Nonreciprocal guided waves in presence of swift electron beams

TL;DR

This paper proposes a novel, broadband, magnet-free method to achieve nonreciprocal guided waves in waveguides using swift electron beams, enabling unidirectional electromagnetic propagation for advanced photonic and microwave applications.

Contribution

It introduces a theoretical approach to break electromagnetic reciprocity using electron beams with constant velocity, distinct from traditional electron devices, and analyzes the resulting nonreciprocal wave properties.

Findings

Demonstrates nonreciprocal guided waves in 2D and 3D waveguides due to electron beam interaction.

Shows the nonreciprocity strength depends on electron velocity and density.

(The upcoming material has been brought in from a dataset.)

"lattice_lengths_A": [4.527, 4.527, 4.527], "face": "(110)", "cells_in_the_ending": 1, "outer_planes_before_relaxing": "BP, BP at 1.6 Å", "on_the_relaxed_bare_face": "each element's outermost atom lies at a depth of 0.0 Å for P and 0.5 Å for B", "hse06_gap_eV": 1.95, "r2scan_rvv10_gap_without_spin_orbit_coupling_eV": 1.38, "spin_orbit_coupling_included": false, "bare_ionisation_energy_eV": 6.09, "bare_electron_affinity_eV": 4.14}, "film": {"formula": "YGe", "space_group": "Cmcm", "lattice_lengths_A": [4.276, 10.685, 3.942], "face": "(001)", "cells_in_the_ending": 1, "outer_planes_before_relaxing": "YGe, YGe at 2.0 Å", "on_the_relaxed_bare_face": "each element's outermost atom lies at a depth of 0.0 Å for Ge and 0.0 Å for Y", "note": "The lattice lengths are the unstrained crystal's, and the bare levels the strained film's.", "bare_work_function_eV": 3.12}, "fit": "4 cells of YGe(001) on 6 of BP(110), with [1-10] along [1-1-2], in 86.9 Å² and 216 atoms; the film is strained by −0.2% and −4.6% in the plane and +2.2% along its normal", "values": {"electron_barrier_eV": 1.3, "hole_barrier_eV": 0.65, "work_of_separation_J_per_m2": 1.61, "shortest_distance_across_A": 2.18, "interface_dipole_eV": -2.32}, "standard_errors": {}, "definitions": {"electron_barrier_eV": "The substrate's conduction edge less the Fermi level.", "hole_barrier_eV": "The Fermi level less the substrate's valence edge.", "work_of_separation_J_per_m2": "The energy to part the interface into two relaxed slabs, with the film still strained.", "shortest_distance_across_A": "The shortest distance between an atom of the substrate and one of the film.", "interface_dipole_eV": "How far joining raises the film's levels against the substrate's, from where a common vacuum level puts them."}, "search": ["the learned potential PET-MAD, with D3's dispersion, relaxed 32 placings, and has a work of separation of 1.68 J/m² for this one", "BP ends, before relaxing and in one cell of its face, in BP, BP at 1.6 Å", "YGe ends, before relaxing and in one cell of its face, in YGe, YGe at 2.0 Å"], "other_endings": [], "bonding": "shortest distance across 2.18 Å (Ge–B, the film's atom first); contacts within 1.17 times their covalent radii and 0.7 Å of both atoms' shortest: Ge–B 1.2 per nm² at 2.18 Å, Ge–P 3.5 per nm² at 2.34–2.62 Å, Y–B 5.8 per nm² at 2.59–2.94 Å, Y–P 8.1 per nm² at 2.70–3.08 Å", "structure": {"cell_A": [[3.201, 4.527, 0.0], [-12.804, 9.054, 0.0], [0.0, 0.0, 48.0]], "symbols": "B P B P B P B P B P B P B P B P B P B P B P B P B P B P B P B P B P B P B P B P B P B P B P B P B P B P B P B P B P B P B P B P B P B P B P B P B P B P B P B P B P B P B P B P B P B P B P B P B P B P B P B P B P B P B P B P B P B P B P B P B P B P B P B P B P B P B P B P B P B P B P B P B P B P B P B P B P B P B P B P B P B P B P B P Y Ge Y Ge Y Ge Y Ge Y Ge Y Ge Y Ge Y Ge Y Ge Y Ge Y Ge Y Ge Y Ge Y Ge Y Ge Y Ge Y Ge Y Ge Y Ge Y Ge Y Ge Y Ge Y Ge Y Ge", "substrate_atoms": 168, "positions_from_the_learned_potential_A": [[-8.0, 11.08, 7.83], [-9.6, 10.14, 7.36], [-9.6, 9.06, 9.08], [-11.2, 7.95, 9.1], [-8.0, 11.32, 10.71], [-9.6, 10.18, 10.7], [-9.6, 9.05, 12.31], [-8.0, 12.45, 12.31], [-8.0, 11.32, 13.91], [-9.6, 10.19, 13.91], [-9.6, 9.05, 15.51], [-11.2, 7.92, 15.51], [-8.0, 11.32, 17.11], [-9.6, 10.19, 17.11], [-9.6, 9.05, 18.71], [-11.2, 7.92, 18.71], [-8.0, 11.32, 20.31], [-9.6, 10.19, 20.31], [-9.6, 9.05, 21.91], [-11.2, 7.92, 21.91], [-8.02, 11.31, 23.5], [-9.61, 10.18, 23.52], [-9.63, 9.03, 25.11], [-8.01, 12.42, 25.1], [-8.0, 11.21, 26.64], [-9.62, 10.16, 26.74], [-9.64, 8.95, 28.26], [-7.98, 12.37, 28.17], [-4.8, 6.56, 7.83], [-6.4, 5.61, 7.36], [-6.4, 4.53, 9.08], [-4.8, 7.95, 9.1], [-4.8, 6.79, 10.71], [-6.4, 5.66, 10.7], [-6.4, 4.53, 12.31], [-4.8, 7.92, 12.31], [-4.8, 6.79, 13.91], [-6.4, 5.66, 13.91], [-6.4, 4.53, 15.51], [-4.8, 7.92, 15.51], [-4.8, 6.79, 17.11], [-6.4, 5.66, 17.11], [-6.4, 4.53, 18.71], [-4.8, 7.92, 18.71], [-4.8, 6.79, 20.31], [-6.4, 5.66, 20.31], [-6.4, 4.53, 21.91], [-4.8, 7.92, 21.91], [-4.8, 6.79, 23.49], [-6.4, 5.67, 23.49], [-6.4, 4.54, 25.08], [-4.8, 7.93, 25.07], [-4.8, 6.8, 26.62], [-6.42, 5.7, 26.67], [-6.41, 4.57, 28.18], [-4.7, 7.89, 28.27], [-8.0, 6.56, 7.83], [-6.4, 10.14, 7.36], [-6.4, 9.06, 9.08], [-8.0, 7.95, 9.1], [-8.0, 6.79, 10.71], [-6.4, 10.18, 10.7], [-6.4, 9.05, 12.31], [-8.0, 7.92, 12.31], [-8.0, 6.79, 13.91], [-6.4, 10.19, 13.91], [-6.4, 9.05, 15.51], [-8.0, 7.92, 15.51], [-8.0, 6.79, 17.11], [-6.4, 10.19, 17.11], [-6.4, 9.05, 18.71], [-8.0, 7.92, 18.71], [-8.0, 6.79, 20.31], [-6.4, 10.19, 20.31], [-6.4, 9.05, 21.91], [-8.0, 7.92, 21.91], [-8.01, 6.78, 23.5], [-6.42, 10.18, 23.52], [-6.42, 9.01, 25.12], [-8.04, 7.9, 25.1], [-8.04, 6.75, 26.67], [-6.4, 10.09, 26.77], [-6.44, 8.85, 28.37], [-8.07, 7.76, 28.35], [-1.6, 6.56, 7.83], [-3.2, 5.61, 7.36], [-3.2, 4.53, 9.08], [-4.8, 3.43, 9.1], [-1.6, 6.79, 10.71], [-3.2, 5.66, 10.7], [-3.2, 4.53, 12.31], [-1.6, 7.92, 12.31], [-1.6, 6.79, 13.91], [-3.2, 5.66, 13.91], [-3.2, 4.53, 15.51], [-4.8, 3.4, 15.51], [-1.6, 6.79, 17.11], [-3.2, 5.66, 17.11], [-3.2, 4.53, 18.71], [-4.8, 3.4, 18.71], [-1.6, 6.79, 20.31], [-3.2, 5.66, 20.31], [-3.2, 4.53, 21.91], [-4.8, 3.4, 21.91], [-1.59, 6.79, 23.49], [-3.2, 5.66, 23.49], [-3.19, 4.53, 25.08], [-4.79, 3.4, 25.07], [-1.59, 6.79, 26.66], [-3.21, 5.69, 26.64], [-3.27, 4.67, 28.25], [-4.88, 3.47, 28.16], [-11.2, 11.08, 7.83], [0.0, 1.09, 7.36], [0.0, 0.0, 9.08], [1.6, 3.43, 9.1], [-11.2, 11.32, 10.71], [0.0, 1.13, 10.7], [0.0, 0.0, 12.31], [1.6, 3.4, 12.31], [1.6, 2.26, 13.91], [-0.0, 1.13, 13.91], [0.0, 0.0, 15.51], [1.6, 3.4, 15.51], [1.6, 2.26, 17.11], [-0.0, 1.13, 17.11], [0.0, 0.0, 18.71], [1.6, 3.4, 18.71], [1.6, 2.26, 20.31], [-0.0, 1.13, 20.31], [0.0, 0.0, 21.91], [1.6, 3.4, 21.91], [1.6, 2.28, 23.52], [0.01, 1.14, 23.53], [0.0, 0.02, 25.16], [1.61, 3.41, 25.14], [-11.18, 11.34, 26.74], [0.01, 1.2, 26.79], [-9.52, 13.51, 28.24], [1.66, 3.41, 28.38], [-1.6, 2.03, 7.83], [0.0, 5.61, 7.36], [0.0, 4.53, 9.08], [-1.6, 3.43, 9.1], [-1.6, 2.26, 10.71], [0.0, 5.66, 10.7], [-0.0, 4.53, 12.31], [-1.6, 3.4, 12.31], [-1.6, 2.26, 13.91], [-0.0, 5.66, 13.91], [-0.0, 4.53, 15.51], [-1.6, 3.4, 15.51], [-1.6, 2.26, 17.11], [-0.0, 5.66, 17.11], [-0.0, 4.53, 18.71], [-1.6, 3.4, 18.71], [-1.6, 2.26, 20.31], [-0.0, 5.66, 20.31], [-0.0, 4.53, 21.91], [-1.6, 3.4, 21.91], [-1.59, 2.27, 23.52], [0.01, 5.66, 23.53], [0.01, 4.54, 25.15], [-1.59, 3.41, 25.13], [-1.61, 2.33, 26.77], [0.02, 5.69, 26.78], [0.05, 4.59, 28.37], [-1.66, 3.54, 28.37], [-1.42, 5.9, 40.62], [-2.09, 2.84, 40.64], [-3.93, 4.15, 38.6], [-3.28, 6.98, 38.62], [-1.41, 5.89, 36.56], [-2.06, 3.06, 36.54], [-3.93, 4.2, 34.54], [-3.27, 7.05, 34.57], [-1.5, 5.79, 32.55], [-2.09, 2.96, 32.61], [-4.05, 3.77, 30.6], [-3.58, 6.38, 29.82], [2.58, 4.76, 40.62], [-10.89, 10.77, 40.64], [0.08, 3.02, 38.6], [0.72, 5.85, 38.62], [2.59, 4.76, 36.56], [-10.87, 10.98, 36.54], [0.08, 3.03, 34.53], [0.71, 5.85, 34.54], [2.53, 4.69, 32.45], [-10.9, 10.93, 32.48], [-0.07, 2.77, 30.43], [0.45, 5.58, 30.38], [-9.42, 8.16, 40.62], [-6.89, 9.63, 40.64], [-8.73, 10.94, 38.6], [-11.29, 9.24, 38.62], [-9.41, 8.15, 36.56], [-6.86, 9.85, 36.54], [-8.73, 11.01, 34.54], [-11.28, 9.29, 34.52], [-9.38, 8.24, 32.51], [-6.79, 10.02, 32.56], [-8.78, 10.87, 30.33], [-11.19, 9.28, 30.27], [-5.42, 7.03, 40.62], [-2.89, 8.5, 40.64], [-4.73, 9.81, 38.6], [-7.28, 8.11, 38.62], [-5.41, 7.02, 36.56], [-2.86, 8.72, 36.54], [-4.67, 9.92, 34.56], [-7.2, 8.21, 34.51], [-5.25, 7.03, 32.42], [-2.91, 8.79, 32.56], [-7.78, 5.55, 30.27], [-7.06, 8.48, 30.62]], "relaxed_positions_A": [[-8.0, 11.08, 7.83], [-9.6, 10.14, 7.36], [-9.6, 9.06, 9.08], [-11.2, 7.95, 9.1], [-8.0, 11.32, 10.71], [-9.6, 10.18, 10.7], [-9.6, 9.05, 12.31], [-8.0, 12.45, 12.31], [-8.0, 11.32, 13.91], [-9.6, 10.19, 13.91], [-9.6, 9.05, 15.51], [-11.2, 7.92, 15.51], [-8.0, 11.32, 17.11], [-9.6, 10.19, 17.11], [-9.6, 9.05, 18.71], [-11.2, 7.92, 18.71], [-8.0, 11.32, 20.31], [-9.6, 10.19, 20.31], [-9.6, 9.05, 21.91], [-11.2, 7.92, 21.91], [-8.02, 11.32, 23.5], [-9.62, 10.18, 23.52], [-9.63, 9.03, 25.12], [-8.02, 12.43, 25.11], [-8.02, 11.22, 26.64], [-9.63, 10.14, 26.75], [-9.67, 8.93, 28.32], [-8.02, 12.33, 28.21], [-4.8, 6.56, 7.83], [-6.4, 5.61, 7.36], [-6.4, 4.53, 9.08], [-4.8, 7.95, 9.1], [-4.8, 6.79, 10.71], [-6.4, 5.66, 10.7], [-6.4, 4.53, 12.31], [-4.8, 7.92, 12.31], [-4.8, 6.79, 13.91], [-6.4, 5.66, 13.91], [-6.4, 4.53, 15.51], [-4.8, 7.92, 15.51], [-4.8, 6.79, 17.11], [-6.4, 5.66, 17.11], [-6.4, 4.53, 18.71], [-4.8, 7.92, 18.71], [-4.8, 6.79, 20.31], [-6.4, 5.66, 20.31], [-6.4, 4.53, 21.91], [-4.8, 7.92, 21.91], [-4.8, 6.79, 23.49], [-6.4, 5.67, 23.5], [-6.4, 4.54, 25.08], [-4.81, 7.96, 25.05], [-4.8, 6.85, 26.6], [-6.41, 5.7, 26.67], [-6.3, 4.59, 28.25], [-4.77, 7.96, 28.25], [-8.0, 6.56, 7.83], [-6.4, 10.14, 7.36], [-6.4, 9.06, 9.08], [-8.0, 7.95, 9.1], [-8.0, 6.79, 10.71], [-6.4, 10.18, 10.7], [-6.4, 9.05, 12.31], [-8.0, 7.92, 12.31], [-8.0, 6.79, 13.91], [-6.4, 10.19, 13.91], [-6.4, 9.05, 15.51], [-8.0, 7.92, 15.51], [-8.0, 6.79, 17.11], [-6.4, 10.19, 17.11], [-6.4, 9.05, 18.71], [-8.0, 7.92, 18.71], [-8.0, 6.79, 20.31], [-6.4, 10.19, 20.31], [-6.4, 9.05, 21.91], [-8.0, 7.92, 21.91], [-8.01, 6.79, 23.51], [-6.42, 10.19, 23.52], [-6.43, 9.04, 25.12], [-8.03, 7.9, 25.11], [-8.05, 6.76, 26.69], [-6.42, 10.12, 26.77], [-6.47, 8.94, 28.4], [-8.06, 7.77, 28.39], [-1.6, 6.56, 7.83], [-3.2, 5.61, 7.36], [-3.2, 4.53, 9.08], [-4.8, 3.43, 9.1], [-1.6, 6.79, 10.71], [-3.2, 5.66, 10.7], [-3.2, 4.53, 12.31], [-1.6, 7.92, 12.31], [-1.6, 6.79, 13.91], [-3.2, 5.66, 13.91], [-3.2, 4.53, 15.51], [-4.8, 3.4, 15.51], [-1.6, 6.79, 17.11], [-3.2, 5.66, 17.11], [-3.2, 4.53, 18.71], [-4.8, 3.4, 18.71], [-1.6, 6.79, 20.31], [-3.2, 5.66, 20.31], [-3.2, 4.53, 21.91], [-4.8, 3.4, 21.91], [-1.6, 6.79, 23.5], [-3.2, 5.66, 23.5], [-3.21, 4.53, 25.09], [-4.8, 3.39, 25.1], [-1.6, 6.77, 26.68], [-3.23, 5.71, 26.65], [-3.36, 4.66, 28.23], [-4.83, 3.36, 28.25], [-11.2, 11.08, 7.83], [0.0, 1.09, 7.36], [0.0, 0.0, 9.08], [1.6, 3.43, 9.1], [-11.2, 11.32, 10.71], [0.0, 1.13, 10.7], [0.0, 0.0, 12.31], [1.6, 3.4, 12.31], [1.6, 2.26, 13.91], [0.0, 1.13, 13.91], [0.0, 0.0, 15.51], [1.6, 3.4, 15.51], [1.6, 2.26, 17.11], [0.0, 1.13, 17.11], [0.0, 0.0, 18.71], [1.6, 3.4, 18.71], [1.6, 2.26, 20.31], [0.0, 1.13, 20.31], [0.0, 0.0, 21.91], [1.6, 3.4, 21.91], [1.6, 2.28, 23.53], [0.0, 1.14, 23.54], [-0.0, 0.02, 25.16], [1.61, 3.41, 25.14], [-11.17, 11.34, 26.75], [0.01, 1.21, 26.81], [-9.53, 13.51, 28.27], [1.67, 3.4, 28.38], [-1.6, 2.03, 7.83], [0.0, 5.61, 7.36], [0.0, 4.53, 9.08], [-1.6, 3.43, 9.1], [-1.6, 2.26, 10.71], [0.0, 5.66, 10.7], [0.0, 4.53, 12.31], [-1.6, 3.4, 12.31], [-1.6, 2.26, 13.91], [0.0, 5.66, 13.91], [0.0, 4.53, 15.51], [-1.6, 3.4, 15.51], [-1.6, 2.26, 17.11], [0.0, 5.66, 17.11], [0.0, 4.53, 18.71], [-1.6, 3.4, 18.71], [-1.6, 2.26, 20.31], [0.0, 5.66, 20.31], [0.0, 4.53, 21.91], [-1.6, 3.4, 21.91], [-1.6, 2.27, 23.53], [0.0, 5.66, 23.53], [0.01, 4.54, 25.16], [-1.6, 3.41, 25.14], [-1.63, 2.34, 26.8], [0.01, 5.67, 26.79], [0.05, 4.56, 28.4], [-1.69, 3.59, 28.37], [-1.25, 5.92, 40.71], [-1.92, 2.87, 40.72], [-3.75, 4.18, 38.68], [-3.11, 7.01, 38.71], [-1.24, 5.92, 36.65], [-1.89, 3.09, 36.62], [-3.77, 4.18, 34.63], [-3.12, 7.03, 34.6], [-1.24, 5.78, 32.7], [-1.84, 2.99, 32.77], [-3.61, 3.72, 30.64], [-4.74, 6.06, 29.63], [2.75, 4.79, 40.71], [-10.72, 10.79, 40.72], [0.25, 3.05, 38.68], [0.89, 5.87, 38.71], [2.76, 4.79, 36.65], [-10.69, 11.01, 36.62], [0.27, 3.01, 34.66], [0.9, 5.83, 34.64], [2.6, 4.67, 32.45], [-10.78, 10.88, 32.52], [-0.06, 2.68, 30.38], [0.31, 5.47, 30.36], [-9.25, 8.19, 40.71], [-6.72, 9.66, 40.72], [-8.55, 10.97, 38.68], [-11.11, 9.27, 38.71], [-9.24, 8.18, 36.65], [-6.69, 9.88, 36.62], [-8.59, 10.96, 34.61], [-11.19, 9.23, 34.52], [-9.29, 8.17, 32.59], [-6.66, 9.94, 32.62], [-8.62, 10.72, 30.38], [-11.15, 9.15, 30.31], [-5.25, 7.06, 40.71], [-2.72, 8.53, 40.72], [-4.55, 9.84, 38.68], [-7.11, 8.14, 38.71], [-5.24, 7.05, 36.65], [-2.69, 8.75, 36.62], [-4.52, 9.86, 34.6], [-7.11, 8.14, 34.58], [-5.19, 6.96, 32.53], [-2.71, 8.57, 32.56], [-7.79, 5.46, 30.4], [-7.02, 8.31, 30.73]], "largest_force_eV_per_A": 0.049}, "notes_on_the_results": {"warnings": ["The joined cell has rearranged, moving an atom of Ge in YGe by 2.2 Å, and another search could end elsewhere."]}, "run_times": ["structure search with the learned potential PET-MAD and D3 (216 atoms): 918 s on 16 vCPUs (AMD EPYC).", "r²SCAN+rVV10 potentials and edges of a bulk crystal in our DFT code (2 atoms): 6 s on 16 vCPUs (Intel Xeon).", "HSE06 band edges of a bulk crystal in our DFT code (2 atoms): 7 s on 16 vCPUs (Intel Xeon).", "r²SCAN+rVV10 relaxation of a slab in our DFT code, 3 runs (48 to 216 atoms): 83 to 982 s each on 16 vCPUs (Intel Xeon).", "r²SCAN+rVV10 single point of a slab in our DFT code, 3 runs (48 to 216 atoms): 73 to 302 s each on 16 vCPUs (Intel Xeon)."]}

Provides dispersion and field distribution analysis for the proposed method.

Abstract

Breaking the reciprocity of electromagnetic interactions is of paramount importance in photonic and microwave technologies, as it enables unidirectional power flows and other unique electromagnetic phenomena. Here we explore a method to break the reciprocity of electromagnetic guided waves utilizing an electron beam with a constant velocity. By introducing an effective dynamic conductivity for the beam, we theoretically demonstrate how nonreciprocal guided waves and a one-way propagating regime can be achieved through the interaction of swift electrons with electromagnetic waves in two-dimensional (2D) parallel-plate and three-dimensional (3D) circular-cylindrical waveguides. Unlike the conventional electron beam structures such as traveling wave tubes and electron accelerators, here the goal is neither to generate and/or amplify the wave nor to accelerate electrons. Instead, we study the salient features of nonreciprocity and unidirectionality of guided waves in such structures. The relevant electromagnetic properties such as the modal dispersion, the field distributions, the operating frequency range, and the nonreciprocity strength and its dependence on the electron velocity and number density are presented and discussed. Moreover, we compare the dispersion characteristics of waves in such structures with some electric-current-based scenarios in materials reported earlier. This broadband tunable magnet-free method offers a unique opportunity to have a switchable strong nonreciprocal response in optoelectronics, nanophotonics, and THz systems.